Daily life in Peshawar, the capital, has changed less than many feared under the MMA. Local resistance to “Talebanisation” makes the opposite point: that the province is very different to Afghanistan, for all the deep cultural links.
But there lies the rub. The province is still a source of great help to former Taleban, who move easily over the border, according to reports.
Hamid Karzai’s Government in Kabul has complained to Musharraf about the destabilising effect of this traffic on Afghanistan. But the Pashtun tribal links are proving stronger than orders from Islamabad. Could Musharraf do more? He says not. He argues that he is juggling modernisation with the need not to offend the Army or the MMA, also the largest opposition group in the national parliament.
The US — and to some extent, Britain — has bought this claim since September 11, 2001, with too much indulgence. “Better the devil you know” is the phrase they recite to suppress their concern.
Of course, Musharraf has a point when he defends his immobility. The Army remains his power base, but it is not one he can take for granted. Hierarchical and disciplined, it still seems respectful of his orders.
But the Army, even more than Pakistan in general, was passionately inspired by the long conflict with India over Kashmir. Musharraf has risked its support by persisting with peace talks with India, trying to wean his country off this totemic struggle.
The Army, which long supported the Taleban, also remains deeply sympathetic to its former ally and dislikes Musharraf’s closeness to Kabul.
These vulnerabilities highlight the central failure of Musharraf’s tenure — the lack of progress towards a healthy democracy. He has undermined the main political parties because they threatened his authority. Then he sidelined the parliament he himself created when fundamentalists won too great a role. He remains dependent on the Army for his authority — and afraid of keeping his repeated promise to step down as its head.

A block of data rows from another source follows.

Computed values

Within r2SCAN, Ag3MnSc3Se8 [R-3m, rhombohedral] is found to have an atomic volume of 23 Å³/atom.
UIr [Cmcm] was studied in r2SCAN, where its electron occupation of the 6d subshell per uranium atom equals 2.7, its normalized first moment of the occupied U 6d projected density of states about EF equals -3.07 eV, its electron occupation of the 5f subshell per uranium atom equals 2.9, its normalized first moment of the occupied U 5f projected density of states about EF equals -1.00 eV, its electron occupation of the 5d subshell per iridium atom equals 7.7 and its normalized first moment of the occupied Ir 5d projected density of states about EF equals -3.26 eV.
Within r2SCAN, Y8CuSe4S3 [R-3m, rhombohedral] is found to have an interband ε2 at 0.5 eV of 43, an interband ε2 at 0.75 eV of 40, an interband ε2 at 1 eV of 27, an interband ε2 at 1.25 eV of 16, an interband ε2 at 1.5 eV of 10 and an interband ε2 at 2 eV of 6.0.
Within r2SCAN, Sc3RhPt3 [R-3] is found to have a Sc 3d partial density of states at the Fermi level per eV per Sc atom of 0.46, a Rh 4d partial density of states at the Fermi level per eV per Rh atom of 0.40 and a Pt 5d partial density of states at the Fermi level per eV per Pt atom of 0.16.
Ta2NbSe6 [C2/m] was studied in r2SCAN+rVV10, where its reflectance at 450 nm equals 23 %, its reflectance at 550 nm equals 43 %, its reflectance at 633 nm equals 45 % and its reflectance at 650 nm equals 45 %.
Within r2SCAN, YScPdPt [F-43m, cubic] is found to have an E_form of -1.1 eV/atom.
Ba2AtBrF2 [P4mm, tetragonal] was studied in HSE06, where its computed VBM–CBM gap equals 5.0 eV.
Within r2SCAN shifted to the HSE06 gap, La2AgPtO6 [C2/m, monoclinic] is found to have a refractive index (589 nm, 27° from c) of 2.22, a n (λ = 589 nm, E at 11° to b) of 2.69 and a refractive index n at 55° from [100] (λ = 589 nm) of 2.68.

Looking back, his biggest mistake was in the North West Frontier Province itself. Before the last elections, his supporters did their best to undermine the People’s Party, one of the two old mainstream parties. That created the vacuum that let the religious parties rush in.
There are few angels in those old parties, which became a byword for corruption in their time in power. But Musharraf’s reluctance to let politics thrive is choking Pakistan’s evolution.